How the iron ore rout is helping rare earth prices – by Frik Els ( – January 13, 2016)

In order to crack down on illegal mining, pollution and modernize the country’s mostly low-tech industry China consolidated its rare earth industry under six large organizations in 2014.

By far China and the world’s leading rare earth producer is China North Rare Earth Group Co (formerly Inner Mongolia Baotou Steel Rare-Earth (Group) Hi-Tech Co).

CNRE’s giant mine in Bayan Obo, Inner Mongolia near Baotou City, produces more than the rest of world’s rare earths mines combined and does so as a byproduct of iron ore mining. The 470 million tonne iron deposit was discovered in 1927 and REEs a decade later. According to some estimates Bayan Obo boasts 70% of the world’s proven REE reserves at more than 40 million tonnes.
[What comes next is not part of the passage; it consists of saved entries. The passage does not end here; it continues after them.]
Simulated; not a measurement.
{"formula": "ScNbCo", "space_group": "C2/m", "property": "electric field gradients and quadrupole couplings", "method": {"name": "r²SCAN", "program": "dft", "known_error": "In our tests on 74 crystals, 83 quadrupole couplings of various elements lay typically 10% from the measured ones, and within 25% four times in five, though small ones can be far off."}, "notes": ["The gradients are for atoms at rest. Vzz is the tensor's principal value of largest size. A coupling is the size of eQVzz/h, for the isotope's tabulated quadrupole moment Q (Stone, IAEA, INDC(NDS)-0833, 2021). A site's number counts its element's sites in the structure's order.", "The remaining notes are on the crystal's structure and ground state.", "r²SCAN puts the magnetic metals Cr, Fe and Co too low in energy beside many of their compounds, so one that has been made can seem unstable, most of all where that element is among its competing phases."], "caution": "Some of these results are doubtful; see the notes after them.", "structure": {"cell": {"a": 10.224, "b": 4.107, "c": 9.869, "beta": 96.74}, "sites": [["Sc", "4i", 0.0817, 0, 0.15], ["Sc", "4i", 0.4134, 0, 0.3341], ["Nb", "4i", 0.1411, 0, 0.4567], ["Nb", "4i", 0.2173, 0, 0.8816], ["Co", "4i", 0.3037, 0, 0.654], ["Co", "4i", 0.3984, 0, 0.0545]], "relaxed_in": "r²SCAN", "starting_structure": "a calculated one from the Alexandria database"}, "values": {"sites": {"Sc1": {"Vzz_1e21_V_per_m2": 2.01, "asymmetry": 0.47, "isotope": "45Sc", "quadrupole_coupling_size_MHz": 10.7, "highest_NQR_line_MHz": 2.24}, "Sc2": {"Vzz_1e21_V_per_m2": -2.17, "asymmetry": 0.33, "isotope": "45Sc", "quadrupole_coupling_size_MHz": 11.5, "highest_NQR_line_MHz": 2.45}, "Nb1": {"Vzz_1e21_V_per_m2": -5.57, "asymmetry": 0.87, "Vzz_axis": "at 58° to its shortest bond (to Co)", "isotope": "93Nb", "quadrupole_coupling_size_MHz": 43.1, "highest_NQR_line_MHz": 6.71}, "Nb2": {"Vzz_1e21_V_per_m2": 5.9, "asymmetry": 0.44, "Vzz_axis": "at 19° to its shortest bond (to Co)", "isotope": "93Nb", "quadrupole_coupling_size_MHz": 45.7, "highest_NQR_line_MHz": 7.5}, "Co1": {"Vzz_1e21_V_per_m2": 2.54, "asymmetry": 0.86, "isotope": "59Co", "quadrupole_coupling_size_MHz": 25.8, "highest_NQR_line_MHz": 5.09}, "Co2": {"Vzz_1e21_V_per_m2": 5.33, "asymmetry": 0.67, "isotope": "59Co", "quadrupole_coupling_size_MHz": 54.1, "highest_NQR_line_MHz": 11.1}}}, "ground_state": {"method": "r²SCAN", "program": "dft", "energy_above_hull_meV_per_atom": 110, "magnetic_order": "none"}, "notes_on_the_results": {"notes": ["By Löwdin's projections, Nb1's d orbitals hold 4.58 electrons, and dxy + dx²−y² − (dxz + dyz)/2 − dz² is −0.01, with z along the axis of Vzz; Nb2's d orbitals hold 4.60 electrons, and dxy + dx²−y² − (dxz + dyz)/2 − dz² is −0.05, with z along the axis of Vzz. These counts move charge from anions to cations, so they compare only between sites with like neighbours, and to about 0.03 electron. A positive imbalance makes Vzz more positive, but uneven p orbitals, which aren't counted, often outweigh it.", "At Sc1, Sc2, Co1 and Co2, a coarser mesh of k-points may change the gradient by up to a quarter, or by 0.04 × 10²¹ V/m² where it is small.", "Where the asymmetry is near 1, Vzz's sign and axis say little."]}, "run_times": {"this_property": ["r²SCAN single point with electric field gradients, 2 runs (12 atoms): 34 s (480 k-points) and 73 s (1,024 k-points) on 16 vCPUs (Intel Xeon).", "r²SCAN single point (12 atoms, 480 k-points): 53 s on 16 vCPUs (Intel Xeon).", "Together these used 43 vCPU-minutes."]}}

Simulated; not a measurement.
{"formula": "La4In5S13", "space_group": "Pbam", "property": "Bader charges", "method": {"name": "r²SCAN, with Bader's analysis of the density", "program": "our DFT code", "known_error": "In our tests on over 100 crystals, our DFT code's and VASP's mean charges of an element differed by 0.01 e in the median, and by about 0.3 e at most, in perchlorates, where our DFT code's match a calculation with all the electrons."}, "notes": ["Sites are numbered by element in the order of the structure's list, and are given only where an element's atoms differ by 0.05 e or more.", "A Bader charge is not an oxidation state: in a salt it's usually smaller, and in an alloy it also counts how the atoms share the space.", "Our own script averages the atoms' charges, and gives any maximum of the density on a bond between two like atoms of a non-metal or metalloid to those atoms.", "Electrons between the atoms, as in an electride, count as an atom's unless the density has a maximum there."], "structure": {"cell": {"a": 11.929, "b": 21.782, "c": 4.026}, "sites": [["La", "4g", 0.0226, 0.3318, 0], ["La", "4g", 0.1676, 0.1549, 0], ["In", "2a", 0, 0, 0], ["In", "4h", 0.1489, 0.8294, 0.5], ["In", "4h", 0.1547, 0.5069, 0.5], ["S", "2c", 0, 0.5, 0], ["S", "4g", 0.1746, 0.764, 0], ["S", "4g", 0.2034, 0.0193, 0], ["S", "4h", -0.0006, 0.0886, 0.5], ["S", "4h", 0.0738, 0.237, 0.5], ["S", "4h", 0.1518, 0.6317, 0.5], ["S", "4h", 0.1675, 0.3875, 0.5]], "relaxed_in": "r²SCAN", "starting_structure": "a calculated one from the Materials Project"}, "values": {"mean_charges_e": {"La": 1.94, "In": 1.36, "S": -1.12}, "charges_of_unlike_sites_e": {"In1": 1.41, "In2": 1.37, "In3": 1.31, "S1": -1.07, "S2": -1.05, "S3": -1.01, "S4": -1.09, "S5": -1.26, "S6": -1.23, "S7": -1.1}, "mean_basin_volumes_Å3": {"La": 20.8, "In": 16.9, "S": 27.3}}, "ground_state": {"method": "r²SCAN", "program": "our DFT code", "energy_above_hull_meV_per_atom": 23, "magnetic_order": "none"}, "notes_on_the_results": {"notes": ["The remaining notes are on the crystal's structure and ground state.", "The ground state's Fermi level lies about 0.9 eV above a gap of about 0.8 eV, with 2 electrons between them for every 44 atoms."]}, "run_times": {"this_property": ["Our DFT code, r²SCAN single point with Bader charges (44 atoms, 96 k-points): 47 s on 16 vCPUs (AMD EPYC)."]}}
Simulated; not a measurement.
{"formula": "ScNpO3", "space_group": "Pnma", "property": "effective masses", "method": {"name": "r²SCAN without spin–orbit coupling or phonons, as the bare bands' conductivity masses, averaged over each edge's carriers at 300 K", "program": "The DFT code and BoltzTraP2 26.3.1"}, "notes": ["A carrier's mass is the harmonic mean over directions.", "The distance to the next band is the least at one k-point, among the states within 0.1 eV of the edge.", "The moments are held in their order, which a real crystal may have lost at 300 K. Another order, even of nearly the same energy, can halve or double a heavy mass.", "In reality an actinide's 5f bands are much changed by spin–orbit coupling and by correlation, which are left out, so the figures for any edge that is made of them are only a rough guide.", "Coordinates of k are in the reciprocal axes of the conventional cell.", "The remaining notes are on the crystal's structure and ground state.", "A partly filled 5f shell has several states in r²SCAN, and a calculation can end in one that is up to 0.1 eV per atom above the lowest, with another gap and another ranking of the magnetic orders.", "The ground state's moments on neptunium are the spins alone, without the orbital moments that spin–orbit coupling brings. The real moments on neptunium, and their order, may be quite different, or they may vanish.", "r²SCAN puts the filled 5f levels of neptunium too high and the empty ones too low, so the real gap may be much wider than r²SCAN's, as it was by 1.5 to 2 eV in our tests of three dioxides.", "With spin–orbit coupling a gap in r²SCAN is usually too narrow, so it needn't be nearer the real one than the gap without.", "r²SCAN can choose the wrong magnetic order, or give one to a crystal that really has none."], "caution": "Some of these results are doubtful; see the notes after them.", "structure": {"cell": {"a": 5.824, "b": 7.997, "c": 5.575}, "sites": [["Sc", "4a", 0, 0, 0], ["Np", "4c", 0.0544, 0.25, 0.4887], ["O", "4c", 0.4632, 0.25, 0.606], ["O", "8d", 0.1931, 0.553, 0.6908]], "relaxed_in": "r²SCAN", "starting_structure": "a calculated one from the Open Quantum Materials Database"}, "values": {"electron_mass_mₑ": 6.0, "electron_masses_by_direction_mₑ": {"along b": 4.9, "along a": 5.4, "along c": 9.3}, "electron_density_of_states_mass_mₑ": 8.9, "effective_density_of_conduction_states_at_300_K_per_cm3": 6.6e+20, "conduction_bottom_at": "near k = (0, 0, 0.14)", "distance_to_the_next_conduction_band_of_its_spin_eV": 0.0, "hole_mass_mₑ": 29, "hole_masses_by_direction_mₑ": {"along c": 26, "along b": 29, "along a": 33}, "hole_density_of_states_mass_mₑ": 23, "effective_density_of_valence_states_at_300_K_per_cm3": 2.8e+21, "valence_top_at": "zone-boundary point k = (0.5, 0, 0)", "distance_to_the_next_valence_band_of_its_spin_eV": 0.0}, "ground_state": {"method": "r²SCAN", "program": "dft", "energy_above_hull_meV_per_atom": 0, "magnetic_order": "antiferromagnetic"}, "notes_on_the_results": {"notes": ["HSE06 puts the conduction bottom at Γ, so the electrons' masses may differ from these.", "The gap of these bands, 1.69 eV, is well under HSE06's, 3.10, so their edges may be other states than the real ones, or have other shapes."], "on_the_method": {"known_error": "We have no test on magnets or on bands as narrow as its electrons' and holes', whose masses depend strongly on the functional, and whose real carriers often hop as small polarons."}}, "run_times": {"this_property": ["r²SCAN single point with band energies, 6 runs (20 atoms, 150 k-points, spin-polarised): from 58 s (bands at 1 k-point) to 6.3 min (bands at 320 k-points) on 16 vCPUs, summing to 19 min.", "BoltzTraP2, band interpolation and Boltzmann transport (20 atoms, 30 bands, 251 irreducible k-points): 12 s on 4 vCPUs (Intel Xeon).", "Together these used 5.0 vCPU-hours."]}}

After consolidating five rare earth separation and refining businesses little over a year ago CNRE has a combined rare earth processing capacity of 73,500 tonnes per year. That compares to 2014 total global mine production of roughly 110,000 tonnes (total illegal mining is put as high as 40,000 tonnes).

The price of iron ore fell back to below $40 a tonne on Thursday, a level last seen in 2007 and down 8% already in 2016 following a near 40% decline last year.

The flood of cheap new supply, mainly from Australia and Brazil have hit smaller producers hard, but domestic Chinese mines which struggle with low grades (only around 20% Fe) and high production costs have been most affected.